Hello everybody, new here but been doing tech art on and off for the past few years. Last year I spent a long time at work making a new library of shaders for our artists and found working with cgfx in Maya very enjoyable and fairly painless in terms of having to understand very little code apart from the actual shader code.

So now I’m working on a shader project at home and I need to go a bit further than Maya will let me - in particular I would be interested in experimenting with DX10 geometry shaders to create fins along the outline of an object - something like http://developer.download.nvidia.com/SDK/10/direct3d/screenshots/samples/FurShellsAndFins.html, although its not for a fur shader). I would also like realtime shadows cast in my scene.

So, my question is whats the best app to use to get access to all the shader goodness with the least amount of fuss?

Maya is too limited as it doesn’t support render-to-texture (AFAIK) so shadowing is out.

I haven’t had much of a try with 3ds max yet, but I’ve read you can use render to texture and also post-process shaders? Is this the case? Does it support DX10 and geometry shaders too?

I’ve had a quick look at FX Composer, but something about it seems utterly hateful and counter-intuitive - also I loaded up the shadow demos and they were all a bit broken which didn’t bode well. However, if other people have had good experiences with it then I would be willing to give it another go!

Or are there any other apps which could help me out?

The other alternative is of course to learn how to write a simple direct x app myself but thats probably biting off a bit more than I would care to chew.
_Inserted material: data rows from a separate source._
Simulation summary

FeCoNi2B2 (Fmm2), (110) slab, 7.3 Å film by GGA-PBE → avg. NN distance rNN 2.035 Å, film thickness (nucleus to nucleus) 6.376 Å, minimum distance between any two atoms 1.940 Å
CdI2-type HfSe2, atomically thin sheet, 3 layers by HSE06@PBE → computed bandgap energy 1.14 eV [expt.: bulk HfSe2 (CdI2-type layered hexagonal, P-3m1): band gap = 1.22 eV (single crystal, 300 K, optical absorption)]
pyrite-type NiS2 (Pa-3), (001) slab, 8.3 Å film by r²SCAN → E_vac − EF 4.90 eV
Cs2PdI2F4 (C2/m) by GGA-PBE → minimum distance between any two atoms 1.977 Å
AgAl6 (C2/m), (100) surface, 4.3 Å film by GGA-PBE → computed bandgap energy 0.00 eV
CaPbZr2O6 (Pmm2) by GGA-PBEsol → mean clamped-ion dielectric constant 5.175
Cs2LiAgCl4 (P4mm) by PBE+D3(BJ) → effective mass of electrons 0.40 mₑ
Ta3AlC2 MAX phase, point defect W_{Ta} (6-fold site), 1 in 24 by GGA-PBEsol → DOS within ~0.4 eV of EF 0.216 states/eV per atom
r-BN (R3m), atomically thin sheet, 1 layer by rSCAN → electron affinity (EA) 0.88 eV [expt.: BN (cubic, F-43m): electron affinity = -0.3 eV]
CoCl2, neutral point defect V_{Co} in a sheet, 36-atom cell by GGA-PBE → electron affinity (EA) 6.54 eV
Ag2Ta2S3Te3 (Amm2), point defect Cd_{Ag}, 1 in 6 by r²SCAN (remark: doubtful: it includes the strain energy of another functional's geometry) → substitution energy E_sub -0.18 eV
HfSn3S2Se6 (P3m1), point defect As_{Se} (site 3 of 6), 1 in 18 by vdW-DF-C09 → computed energy separation between the highest filled and lowest empty states 0.000 eV
ScTaFeCo (P4mm) by r²SCAN → magnetic moment per atom 0.29 μB per atom
BNbO4 (I41/amd) by GGA-PBEsol → lattice constant a 6.220 Å, cell parameter along the c axis 5.477 Å, ρ 5.257 g/cm3, avg. NN distance rNN 1.565 Å, minimum distance between any two atoms 1.470 Å [expt.: a = 6.214, c = 5.476 Å (diffraction), density = 5.27 g/cm³ (zircon type, X-ray density)]
InGaTe2 (R-3m), (11-20) slab, 8.5 Å film by GGA-PBEsol → surface energy γ 0.32 J/m2
Mo3Re (Pm-3n) by RPBE → DOS within ~0.4 eV of EF 0.831 states/eV per atom
Al5P2As2Sb (Imm2), (010) surface, 4.0 Å film by DFT-LDA → electron affinity (EA) 3.79 eV
In7As6Sb (R3m) by PET-OMat-S (machine-learned potential) → ΔHf -0.21 eV atom⁻¹
α-cristobalite SiO2 (P41212), (001) slab, 7.1 Å film by GGA-PBEsol → electron affinity (EA) 3.81 eV [expt.: SiO2 (amorphous): electron affinity = 0.9 eV (300 K, approximate)]
MgZn3O4 (P3m1), neutral point defect H_{i}, 32-atom cell, from the pure elements by PBE+D4 (remark: doubtful: it includes the strain energy of another functional's geometry) → formation enthalpy 1.54 eV
Hf2GeSiO8 (I-4), point defect N_{O} (next to 1 Ge), 12.5% N by HSE06@PBE → computed energy separation between the highest filled and lowest empty states 2.818 eV, total spin moment per cell 1 μ_B, maximum local spin moment 0.278 μ_B
InAuNiSn (P3m1), (11-20) slab, 8.3 Å film by r²SCAN (remark: doubtful: it includes the strain energy of another functional's geometry) → surface energy γ 1.00 J/m2
Zn4Hg4S4TeSe3 (P3m1) by Stillinger-Weber (force field) → isotropic shear modulus μ (Hill approximation) 27.80 GPa, Hill-averaged Young's modulus 73.61 GPa, C11 110.2 GPa, C12 52.59 GPa, C13 47.13 GPa, C33 112.5 GPa
thortveitite-type In2Ge2O7 (C2/m), (110) slab, 16.0 Å film by optB88-vdW → electron affinity (EA) 6.30 eV
NiAl, (110) film, about 12 Å thick, with Si for the outermost Al by GGA-PBE → E_vac − EF 4.91 eV
SnSiO4 (Pmn21), (100) surface, 7.4 Å film by GGA-PBE → electron affinity (EA) 5.79 eV
PdPtSi2 (Pmn21), (100) slab, 7.2 Å film by r²SCAN → E_vac − EF 4.87 eV
ZnO (F-43m) by GGA-PBE → ΔHf -1.41 eV atom⁻¹ [expt.: ZnO (P63mc): formation enthalpy = -348 kJ/mol (298 K)]
ZrTiNO (R3m), point defect Nb_{Ti}, 25% Nb by DFT-LDA → DOS within ~0.4 eV of EF 0.421 states/eV per atom
W2Mo3, (100) film, about 13 Å thick ({211} on the underlying cubic axes) by GGA-PBEsol → computed bandgap energy 0.00 eV
gamma-HMnO2 (P21/c), N substituting for O (3-fold site), 1 in 16 by r2SCAN+rVV10 → total spin moment per cell 1 μ_B, maximum local spin moment 3.236 μ_B
RuIr3Si8 (Cmmm) by PET-OMAD-S (machine-learned potential) → V/N 15.1 Å3/atom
Computed values

Within PBEsol, SnPbFeTaO$_6$ (F$\bar{4}$3m, No. 216) (remark: not the ground state) is found to have a density of 8.687 g/cm3, a mean nearest-neighbor separation of 2.149 Å, a length of lattice vector a of 7.956 Å, an average distance from Pb to its 12 nearest neighbors of 2.813 Å and an average distance from Sn to its 12 nearest neighbors of 2.813 Å.

Within PBEsol, a (010)-oriented γ-YPS surface (5.4 Å film) is found to have a computed minimum direct band gap of 3.772 eV.

Within HSE06@PBE, the (010) surface of HfZrO4 (P21/m) (7.2 Å film) is found to have an E$_{vac}$ − E$_{CBM}$ of 1.66 eV.

Within PBEsol+D3, AlIn3N4 (Pm-3m) (remark: doubtful: it includes the strain energy of another functional's geometry) is found to have a mixing enthalpy with respect to Fm$\bar{3}$m AlN and Fm$\bar{3}$m InN of 174.1 meV atom⁻¹.

Within PBE+D3(BJ), a sheet of β-gallium monosulfide (3 layers) is found to have a cleavage energy E$_{cl}$ of 0.29 J/m2.

HfNb$_2$VO$_8$ (Pmmm, No. 47) was studied in PET-OMat-S (machine-learned potential) (remark: doubtful: the cell and its end members may not have kept one structure), where its mixing enthalpy with respect to Pmmm HfV$_3$O$_8$ and Pmmm HfNb$_3$O$_8$ equals -86.30 meV atom⁻¹.

NiFe (R-3m) was studied in PBE (remark: doubtful: it includes the strain energy of another functional's geometry), where its formation enthalpy equals 0.02 eV atom⁻¹.

a (100)-oriented Ga$_2$NAs surface (Pmn2$_1$, No. 31) (5.4 Å film) was studied in PBEsol+D3(BJ), where its computed minimum direct band gap equals 1.238 eV.

Zr2CS MAX phase (P63/mmc) was studied in r²SCAN, where its electronic DOS in a window of about ±0.4 eV centered on the Fermi energy equals 0.209 states/eV per atom.

Within LDA, neutral Li$_{\mathrm{i}}$ in ordered Ge$_{0.125}$Si$_{0.875}$ (R3m, No. 160) (under +1% of biaxial strain in the (0001) plane ({111} on the underlying cubic axes), 32-atom cell) is found to have a displacement d$_{max}$ of the most displaced host atom of 0.094 Å.

Within PET-OMAD-S (machine-learned potential), Cu$_{\mathrm{Li}}$ in Li$_3$Ag (P6$_3$/mmc, No. 194) (1 in 18) is found to have a substitutional energy of 0.23 eV.

Within SevenNet-0 (machine-learned potential), neutral Ga$_{\mathrm{In}}$ in InGaO$_3$ (R32, No. 155) (40-atom cell, from the pure elements) is found to have a defect formation energy of -0.65 eV.

A sheet of 3R-niobium(IV) selenide (4 layers) was studied in LDA, where its electronic DOS in a window of about ±0.2 eV centered on the Fermi energy equals 0.886 states/eV per atom.

Al$_2$ZnO$_4$ spinel was studied in PBE, where its cell volume per atom equals 9.8 Å^3/atom. Measurements on Al2ZnO4 (Fd-3m) find a volume of 9.46 Å³/atom (diffraction).

tetragonal lead(II) titanate (P4mm, No. 99) was studied in PBEsol, where its computed VBM–CBM gap equals 1.90 eV.

Within SevenNet-0 (machine-learned potential), Cd$_6$Zn$_3$HgSe$_2$Te$_8$ (C2, No. 5) is found to have a cell volume per atom of 33.0 Å^3/atom.

Within PET-OMat-S (machine-learned potential), ordered Mg$_3$Sb$_{1.5}$As$_{0.5}$ (R$\bar{3}$m, No. 166) is found to have a G$_{Hill}$ of 21.45 GPa, a VRH-averaged elastic modulus E of 54.47 GPa, a maximum zone-centre phonon frequency ω$_{max}$ of the modelled cell of 302.3 cm⁻¹, a Poisson's ratio ν$_H$ in the Hill approximation of 0.270, a polycrystalline longitudinal sound velocity of 4.436 km s⁻¹ and a transverse elastic wave velocity in the polycrystal of 2.492 km s⁻¹.

The (11-20) surface of Mg2PBr (R3m) (12.7 Å film) was studied in PET-MAD-S 1.6 (machine-learned potential), where its surface energy equals 0.44 J/m2.

P$_{\mathrm{C}}$ (next to 3 Si and 1 Sn) in SnSi$_3$C$_2$Ge$_2$ (Pm, No. 6) (12.5% P) was studied in PBEsol, where its electronic DOS in a window of about ±0.4 eV centered on the Fermi energy equals 0.114 states/eV per atom.

N substituting for O (next to 2 Ti) in Ba2TiNbO6 (Cmmm) (1 in 18) was studied in r²SCAN, where its substitutional energy equals 3.38 eV.

Within r²SCAN, cubic aluminum monophosphide is found to have a static relative permittivity of 9.5. As measured, it has a static permittivity of 9.8 (zincblende).

ordered Ba₀.₅Sr₀.₅HfO₃ (Cmmm) was studied in LDA, where its harmonic mean of the directional hole effective masses equals 1.229 m_0.

Within PBEsol, ordered Ge$_{0.5}$Si$_{0.5}$O$_2$ (Cmmm, No. 65) is found to have a length of lattice vector a of 6.084 Å, a unit-cell parameter b of 6.140 Å, a lattice constant c of 2.795 Å, a density of 5.239 g/cm3, a mean nearest-neighbor separation of 1.815 Å and a shortest nearest-neighbor distance of 1.805 Å.

Within PBE, the (11-20) surface of Al2NP (R3m) (10.3 Å film) (remark: doubtful: it includes the strain energy of another functional's geometry) is found to have a surface energy of 0.29 J/m2.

Ta substituting for Ti in Ti2MoGe6 [C222] (1 in 8) was studied in vdW-DF3-opt2 (remark: doubtful: it includes the strain energy of another functional's geometry), where its ΔE<sub>sub</sub> equals 0.69 eV. Within PET-OMat-S (machine-learned potential), substitutional Co on the Si site (Co<sub>Si</sub>) (site 2 of 7) in triclinic ordered Ge<sub>3.5</sub>Si<sub>3.5</sub>C [P1] (1 in 14) is found to have a ΔE<sub>sub</sub> of 0.83 eV. Within PBEsol, a substitutional Ga impurity at the Zn site in kesterite-type CZGS (1 in every 4 substituted) is found to have a ΔE<sub>sub</sub> of 0.97 eV. N substituting for O (3-fold site) in PdAgO3 [Cmmm] (1 in 18) was studied in MACE-MPA-0 (machine-learned potential), where its ΔE<sub>sub</sub> equals 3.04 eV. Substitutional Co on the Ni site (Co<sub>Ni</sub>) in tetragonal Mn2 Ni1 Rh9 [P4/mmm] (1 in 4) was studied in PBEsol (remark: doubtful), where its ΔE<sub>sub</sub> equals -0.06 eV. Substitutional Ru on the As site (Ru<sub>As</sub>) in tetragonal As1 In1 S4 [I-4] (1 in 5) was studied in r2SCAN, where its ΔE<sub>sub</sub> equals 0.57 eV. Within SevenNet-l3i5 (machine-learned potential), substitutional Ti on the Y site (Ti<sub>Y</sub>) in orthorhombic Al4 Fe1 Y1 [Pmma] (1 in 4) is found to have a ΔE<sub>sub</sub> of 1.19 eV. Te substituting for Se in 1T-SnSe2 [P-3m1] (1 in 18) was studied in rev-vdW-DF2, where its ΔE<sub>sub</sub> equals 0.47 eV. Substitutional Se on the O site (Se<sub>O</sub>) (site 1 of 2) in monoclinic Cr1 F2 O2 [P2<sub>1</sub>/c] (1 in 16) was studied in HSE06 (remark: doubtful: it includes the strain energy of another functional's geometry), where its ΔE<sub>sub</sub> equals 2.20 eV. Within LDA, Se substituting for N in rock-salt YN [Fm-3m] (1 in 27) (remark: doubtful: it includes the strain energy of another functional's geometry) is found to have a ΔE<sub>sub</sub> of 1.57 eV. Within PET-OMat-S (machine-learned potential), Hf substituting for Fe in FeAl [Pm-3m] (1 in 16) is found to have a ΔE<sub>sub</sub> of 1.10 eV. Within PET-MAD-S 1.6 (machine-learned potential), substitutional Al on the Pt site (Al<sub>Pt</sub>) in cubic Ba1 Ge12 Pt4 [Im-3] (1 in 8) is found to have a ΔE<sub>sub</sub> of 1.70 eV. Within SevenNet-l3i5 (machine-learned potential), substitutional Si on the Sb site (Si<sub>Sb</sub>) (site 3 of 4) in tetragonal Ga2 In5 Sb7 [I-4m2] (1 in 14) is found to have a ΔE<sub>sub</sub> of 0.68 eV. Bi substituting for Sn in CoB2SnO6 [R-3] (1 in 4) was studied in PBEsol, where its ΔE<sub>sub</sub> equals 1.50 eV. Substitutional Ga on the Sn site (Ga<sub>Sn</sub>) (site 2 of 2) in monoclinic Mg1 Se5 Sn4 [C2/m] (1 in 12) was studied in PET-OMat-S (machine-learned potential), where its ΔE<sub>sub</sub> equals 0.16 eV. Pd substituting for Sn in chalcopyrite CdSnP2 [I-42d] (1 in 8) was studied in HSE06, where its ΔE<sub>sub</sub> equals 1.96 eV. Within PBEsol, Te substituting for P in KZnP [P63/mmc] (1 in 8) is found to have a ΔE<sub>sub</sub> of 0.60 eV. Si substituting for As in AsP3 [R3m] (1 in 16) was studied in LDA (remark: doubtful: it includes the strain energy of another functional's geometry), where its ΔE<sub>sub</sub> equals -0.23 eV. Bi substituting for Sb in Hf2Sb [I4/mmm] (1 in 16) was studied in MACE-MPA-0 (machine-learned potential), where its ΔE<sub>sub</sub> equals 0.79 eV. Within PBEsol, substitutional In on the Co site (In<sub>Co</sub>) (site 1 of 2) in monoclinic Cl2 Co3 O10 Se4 [C2/m] (1 in 6) is found to have a ΔE<sub>sub</sub> of -1.50 eV. Substitutional Pb on the Tl site (Pb<sub>Tl</sub>) in rhombohedral Br6 Tl2 Zr1 [R-3] (1 in 8) was studied in optB86b-vdW (remark: doubtful: it includes the strain energy of another functional's geometry), where its ΔE<sub>sub</sub> equals 1.19 eV. Within HSE06, substitutional I on the Te site (I<sub>Te</sub>) (4-fold site) in monoclinic Pd3 Te4 [C2/m] (1 in 16) (remark: doubtful: it includes the strain energy of another functional's geometry) is found to have a ΔE<sub>sub</sub> of 0.43 eV. Substitutional Y on the Ba site (Y<sub>Ba</sub>) (9-fold site) in tetragonal Ba3 Hf2 O7 [I4/mmm] (1 in 6) was studied in PBEsol (remark: doubtful), where its ΔE<sub>sub</sub> equals 0.96 eV. Within r2SCAN, substitutional Nb on the Ta site (Nb<sub>Ta</sub>) in tetragonal Mo6 Ta1 V1 [P4/mmm] (1 in 4) is found to have a ΔE<sub>sub</sub> of 0.13 eV.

Calculated properties

With r2SCAN ΔSCF on r2SCAN+rVV10 geometries, we obtain for a surface Ga atom (bonded to H and 3 O; 1.9 Å below the adsorbate-free surface's top heavy atom) beside reacted SiH(NMe2)3 (split into C6H18N3Si (on O and Zn) and H (on Ga)) on bare a-InGaZnO₄ surface (areal coverage of 0.86 per square nanometer) (remark: its lab check passed, but had no case like this; one small patch, and a learned potential made the glass; other products may be lower) a ΔEB(Ga 2p3/2) relative to the substrate line of -0.14 eV, a ΔBE_initial(Ga 2p3/2) vs. substrate peak of -0.18 eV and a relaxation contribution to the Ga 2p3/2 chemical shift with respect to the substrate peak of 0.04 eV.

With PBEsol ΔSCF on r2SCAN+rVV10 geometries, we obtain for a Ga atom (bonded to 3 C, and to O of the surface) of intact adsorbed GaEt3 on hydroxylated α-Al₂O₃(0001) (15.3 bridging OH/nm²) (areal coverage of 0.73 per square nanometer) (remark: not checked against measurements) a core-level Ga 2p3/2 binding-energy shift (relative to Ga bonded to 3 C in gaseous GaEt3) of -2.11 eV.

Calculations on a Ga atom (bonded to 3 C, and to 3 Ru of the surface) of intact adsorbed GaMe3 on bare Ru(0001) (coverage 0.99 per nm²) with RPBE ΔSCF on r2SCAN+rVV10 geometries (remark: not checked against measurements; at best metastable, as a reacted form is lower) yield a core-level Ga 2p3/2 binding-energy shift (relative to Ga bonded to 3 C in gaseous GaMe3, after adding the adsorbate-free surface's work function) of -1.99 eV.

Calculations on a Ga atom (bonded to 3 C, and to N of the surface) of intact adsorbed GaEt3 on β-Si₃N₄(0001) surface with 6.0 NH₂ and 6.0 NH groups per nm² (areal coverage of 0.67 per square nanometer) with r2SCAN ΔSCF on r2SCAN+rVV10 geometries (remark: not checked against measurements) yield a core-level Ga 2p3/2 binding-energy shift (relative to Ga bonded to 3 C in gaseous GaEt3) of -2.93 eV, an initial-state part of the Ga 2p3/2 shift (relative to Ga bonded to 3 C in gaseous GaEt3) of -1.88 eV and a final-state (screening) part of the Ga 2p3/2 shift (relative to Ga bonded to 3 C in gaseous GaEt3) of -1.05 eV.

With PBEsol ΔSCF on r2SCAN+rVV10 geometries, we obtain for a surface Ga atom (bonded to 3 As, and to O of the adsorbate; 0.5 Å below the adsorbate-free surface's top heavy atom; one of 2 alike) beside reacted O3 (split into O2 (on As and Ga) and O (on Ga)) on clean GaAs(110) (areal coverage of 0.74 per square nanometer) (remark: its lab check passed, but had no case like this; other products may be lower) a ΔEB(Ga 2p3/2) relative to the substrate line of 0.16 eV.

Calculations on a Ga atom (in C2H6Ga; bonded to 2 C, and to 2 O of the surface) of the adsorbed product of the step O-H* + GaMe3 → O-GaMe2* + CH4 on hydroxylated β-Ga₂O₃(010) surface with 5.8 terminal and 5.8 bridging OH groups per nm² (areal coverage of 0.73 per square nanometer) with PBEsol ΔSCF on r2SCAN+rVV10 geometries (remark: not checked against measurements; the product may have lower forms) yield a chemical shift of the Ga 2p3/2 binding energy referenced to Ga bonded to 3 C in trimethylgallium (TMG) vapor of -1.04 eV.

Calculations on a Ga atom (in C4H10Ga; bonded to 2 C, and to 4 W of the surface) of reacted GaEt3 (split into C4H10Ga (on W) and C2H5 (on W)) on bare W(110) surface (areal coverage of 0.88 per square nanometer) with PBEsol ΔSCF on r2SCAN+rVV10 geometries (remark: not checked against measurements; other products may be lower) yield a core-level Ga 2p3/2 binding-energy shift (relative to Ga bonded to 3 C in gaseous GaEt3, after adding the adsorbate-free surface's work function) of -1.68 eV.

Calculations on a Ga atom (bonded to 3 O of the surface) of the adsorbed product of the step O-H* + (O)2GaEt* → (O)3Ga* + C2H6 (earlier: GaEt3 binds at O-H and loses Et as C2H6, then the grafted group loses Et as C2H6 to another O-H) on amorphous SiO2 with 4.1 OH per nm² (coverage 0.69 per nm²) with r2SCAN ΔSCF on r2SCAN+rVV10 geometries (remark: not checked against measurements; one small patch, and a learned potential made the glass; the surface is metastable, as it has a lower form; the product may have lower forms) yield a core-level Ga 2p3/2 binding-energy shift (relative to Ga bonded to 3 C in gaseous GaEt3) of 2.50 eV, an initial-state part of the Ga 2p3/2 shift (relative to Ga bonded to 3 C in gaseous GaEt3) of 2.22 eV and a final-state (screening) part of the Ga 2p3/2 shift (relative to Ga bonded to 3 C in gaseous GaEt3) of 0.28 eV.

Computed values

Crystal	Symmetry	System	Method	Remark	Result	measured
Ir2ScY4Mg	R-3m	-	PET-OMat-S (machine-learned potential)	without LO-TO splitting	highest phonon wavenumber at q = 0 (without LO–TO splitting) 257 cm-1	-
CuAsF4	Cmmm	at 8 GPa	BLYP	-	volume 13.2 Å³/atom	-
alpha-GaLiO2	-	+2.4% uniaxial strain along [11-20], other dimensions held	PBE0@PBE	-	calculated lowest direct band-gap energy E_dir 6.297 eV	unstrained GaLiO2 (orthorhombic, Pna21): band gap = 5.6 eV
GaInO3	P6_3/mmc	-	PET-OMat-S (machine-learned potential)	-	elastic stiffness coefficient c44 86.97 GPa; Poisson's ratio (Voigt–Reuss–Hill average) 0.309; longitudinal wave velocity of the polycrystalline aggregate 6.391 km s⁻¹; transverse elastic wave velocity in the polycrystal 3.361 km s⁻¹; θD from the mean sound velocity 488.6 K	-
ordered SnS1.75Se0.25	P3m1	-	PET-MAD-S 1.6+D3(BJ) (machine-learned potential)	-	VRH shear modulus G 22.38 GPa; isotropic Young's modulus in the Voigt–Reuss–Hill (VRH) scheme 56.49 GPa; elastic stiffness coefficient c11 127.5 GPa; elastic stiffness coefficient c12 43.81 GPa; elastic stiffness coefficient c13 12.98 GPa; elastic stiffness coefficient c33 37.24 GPa	-
Zr2SnBaO6	P4/mmm	-	PBE	doubtful	reciprocal of the direction-averaged inverse hole effective mass 1.455 mₑ	-
HfZr5N6	P-6m2	+1.2% biaxial strain in the (11-20) plane	PET-OMat-S (machine-learned potential)	-	strain energy 5.037 meV per atom; mean in-plane stress σ∥ (positive = tensile) 5.623 GPa	-
NbMo	Cmmm	-1.5% biaxial strain in the (100) plane	r²SCAN	doubtful: differences from other cells or methods may come from unequal k-meshes, smearings or other settings	lowest ω_opt(Γ) (< 0 if imaginary) 197.4 cm-1	-
TiC	P3m1	-	r2SCAN+rVV10	-	D(E) averaged from about 0.2 eV below to about 0.2 eV above EF 0.500 states/eV per atom	-
epsilon-Fe	-	-	LDA	-	B0 349 GPa	Fe (Im-3m): bulk modulus = 169.8 GPa (293 K, soft iron)
ordered KCl0.6Br0.4	R-3m	+1.2% shear strain between [0001] and [11-20]	PBEsol	-	me* 0.41 mₑ	-
Al2GaInO6	R3	-3.6% biaxial strain in the (10-10) plane	LDA	-	volume 9.2 Å³/atom	-
ZrZnK2O4	F-43m	-	SevenNet-0 (machine-learned potential)	-	volume 22.6 Å³/atom	-
SiSSe	P3m1	-	PBE+D3(BJ)	-	reciprocal of the direction-averaged inverse hole effective mass 0.539 mₑ; VRH shear modulus G 31.73 GPa; isotropic Young's modulus in the Voigt–Reuss–Hill (VRH) scheme 77.01 GPa; elastic stiffness coefficient c11 182.6 GPa; elastic stiffness coefficient c12 41.17 GPa	-
cubic TiSrO3	-	+0.5% biaxial strain in the (001) plane	PBE	-	calculated density 4.943 g/cc; mean NN distance 2.136 angstrom; shortest O–X distance (X in the first shell) 1.965 angstrom; longest O bond length in the first coordination shell 1.980 angstrom; strain perpendicular to the (001) plane -0.307 %	unstrained TiSrO3 (Pm-3m): density = 5.13 g/cm³ (specific gravity)
MnCuSb	I-4m2	+2% biaxial strain in the (001) plane	PBE	-	strain perpendicular to the (001) plane -2.177 %	-
η-InCu2	P6_3/mmc	-	r²SCAN	-	lattice parameter along the a axis 4.419 angstrom; unit cell dimension c 5.291 angstrom; calculated density 8.979 g/cc; mean NN distance 2.583 angstrom	a = 4.278, c = 5.249 Å (Ni2In type)
β-WSi2	-	-	PBE	-	VRH shear modulus G 147.6 GPa; isotropic Young's modulus in the Voigt–Reuss–Hill (VRH) scheme 362.2 GPa; elastic stiffness coefficient c11 423.9 GPa; elastic stiffness coefficient c12 79.72 GPa; elastic stiffness coefficient c13 143.0 GPa; elastic stiffness coefficient c33 414.1 GPa	WSi2 (I4/mmm): shear modulus = 204 GPa, Young's modulus = 468 GPa
ordered MoS0.5Se1.5	-	freestanding sheet, +1.5% uniaxial strain along a shortest lattice vector	vdW-DF-cx	doubtful	VBM depth below vacuum 5.44 eV	-
CdAl2Se2Te2	C2	+3% biaxial strain in the (001) plane	SevenNet-0 (machine-learned potential)	-	volume 30.9 Å³/atom	-
Ga2AlAs3	I-4m2	-	HSE06@PBE	-	calculated lowest direct band-gap energy E_dir 1.625 eV	-
ordered Ge0.5Si0.5O2	P-3m1	at 2 GPa	PBE	-	calculated band gap 3.83 eV	-
fcc Ni	-	-	LDA	-	volume 10.0 Å³/atom	volume = 10.94 Å³/atom (293 K, diffraction)
CuSe	F-43m	-	revTPSS	-	formation enthalpy 0.01 eV/atom	CuSe (P63/mmc): formation enthalpy = -39.6 kJ/mol (at 298 K, by calorimetry)
orthorhombic perovskite PbBaO3	-	+2.4% biaxial strain in the (001) plane, other dimensions held	PBE	doubtful	strain energy 11.33 meV per atom	-
InSc2YN4	I-4m2	-2% uniaxial strain along [110]	PBEsol	without LO-TO splitting	highest phonon wavenumber at q = 0 (without LO–TO splitting) 512 cm-1	-
CdSnS2	P4mm	-	rev-vdW-DF2	doubtful	D(E) averaged from about 0.2 eV below to about 0.2 eV above EF 0.132 states/eV per atom	-
ordered Ga0.5Al0.5As	P3m1	-	MS2	-	me* 0.09 mₑ	-
monoclinic Co2Li3SbO6	-	-	PBE	doubtful	maximum spin magnetic moment on a single atom 2.499 μB	-
L12 Cu3Pt	-	on the lattice of PtNi3	r²SCAN	-	D(E) averaged from about 0.2 eV below to about 0.2 eV above EF 0.393 states/eV per atom	-
YCaAsS	P4/mmm	-	SevenNet-0 (machine-learned potential)	-	elastic stiffness coefficient c44 27.47 GPa	-
wurtzite BP	P63mc	-0.5% biaxial strain in the (0001) plane	r²SCAN	-	lowest ω_opt(Γ) (< 0 if imaginary) 225.1 cm-1	-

Again though I don’t really know how complicated and annoying this would be?

Thanks for any help!

Have you tried Render Monkey? demo version here:
http://ati.amd.com/developer/rendermonkey/downloads.html

Its very similar to FX Composer

Gareth

I have found both FX Composer and Render monkey to be not good enough. And I land up creating a frame work using XNA at the end. At least with that I had control of rendering pipeline. But I did not try the latest Max yet. Max seems lot more friendly with DX so it may be the way to go.